The provisions that would reduce state revenues include the elimination of the taxation of dividends, an increase in expensing for small businesses, a new charitable deduction for non-itemizers, an “above-the-line” deduction for long-term care insurance premiums, expansion of Archer MSAs, the consolidation of employer-based retirement savings accounts, and several others (see table).  One provision — the expansion of Roth IRAs (renamed Retirement Savings Accounts) and the creation of the Lifetime Savings Accounts — appears to increase both federal and state revenues in the near term.  Over time, however, these provisions would cause a large loss of revenue at both the federal and state levels. 

According to the Administration’s budget, these 11 provisions will result in a net federal revenue loss of $153 billion in the five years between 2004 and 2008.  The federal revenue loss grows to $277 billion in the subsequent five years from 2009 to 2013. 

As a rule of thumb, one can roughly estimate that aggregate state revenue losses from these types of tax cut provisions would equal about 15 percent of the federal revenue loss.   Thus, if these provisions were enacted, states would stand to lose $23 billion between 2004 and 2008.  As the proposed savings accounts grow in cost over time, so would the state revenue loss.  The state revenue loss would rise to more than $41 billion over the subsequent five years from 2009 to 2013.
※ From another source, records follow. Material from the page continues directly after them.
BaCaZr2O6 in Cmmm
functional: ML-r2SCAN shifted to the HSE06 gap
direct-transition absorption onset at α = 1 × 10⁴ cm⁻¹: 5.11 eV

Ca4MnTe5 in P3m1
functional: ML-r2SCAN+rVV10 shifted to the HSE06 gap
direct-transition absorption onset at α = 1 × 10⁴ cm⁻¹: 2.89 eV

Pu2U4Cl5F14 in P1
functional: ML-r2SCAN shifted to the HSE06 gap
direct-transition absorption onset at α = 1 × 10⁴ cm⁻¹: 0.99 eV

K3Y3NpS8 in R-3m
functional: ML-r2SCAN+rVV10 shifted to the HSE06 gap
direct-transition absorption onset at α = 1 × 10⁴ cm⁻¹: 3.24 eV

C7H5NO5Ca in P-1
functional: ML-r2SCAN+rVV10 shifted to the HSE06 gap
direct-transition absorption onset at α = 1 × 10⁴ cm⁻¹: 4.40 eV

Na2NpPTe4 in P2/m
functional: ML-r2SCAN+rVV10 shifted to the HSE06 gap
direct-transition absorption onset at α = 1 × 10⁴ cm⁻¹: 1.27 eV

Cs2LaScSe4 in P2/m
functional: ML-r2SCAN+rVV10 shifted to the HSE06 gap
direct-transition absorption onset at α = 1 × 10⁴ cm⁻¹: 2.85 eV

Ba3Sr2Mg4Nb4P2O24 in P212121
functional: ML-r2SCAN+U shifted to the HSE06 gap
direct-transition absorption onset at α = 1 × 10⁴ cm⁻¹: 4.97 eV

Rb2Ca2(CO3)3 in I213
functional: ML-r2SCAN shifted to the HSE06 gap
direct-transition absorption onset at α = 1 × 10⁴ cm⁻¹: 7.51 eV

Cu2SnPS4F in P21/c
functional: ML-r2SCAN shifted to the HSE06 gap
direct-transition absorption onset at α = 1 × 10⁴ cm⁻¹: 2.57 eV

BaCaTi2O6 in Pmc21
functional: ML-r2SCAN shifted to the HSE06 gap
direct-transition absorption onset at α = 1 × 10⁴ cm⁻¹: 4.09 eV

RaSr2MgSi2O8 in P-3
functional: ML-r2SCAN shifted to the HSE06 gap
direct-transition absorption onset at α = 1 × 10⁴ cm⁻¹: 7.08 eV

These revenue losses are on top of the state revenue losses that resulted from the 2001 tax law changes.  In particular, the estate tax changes enacted in 2001, and which are made permanent in the President’s budget, have a $75 billion cost to states in the 2004-2013 period.  While approximately one-third of the current cost of the estate tax changes to states has been avoided because 17 states are “decoupled” and thus have not incorporated the federal changes, it is unclear whether decoupling will be sustainable over the long term.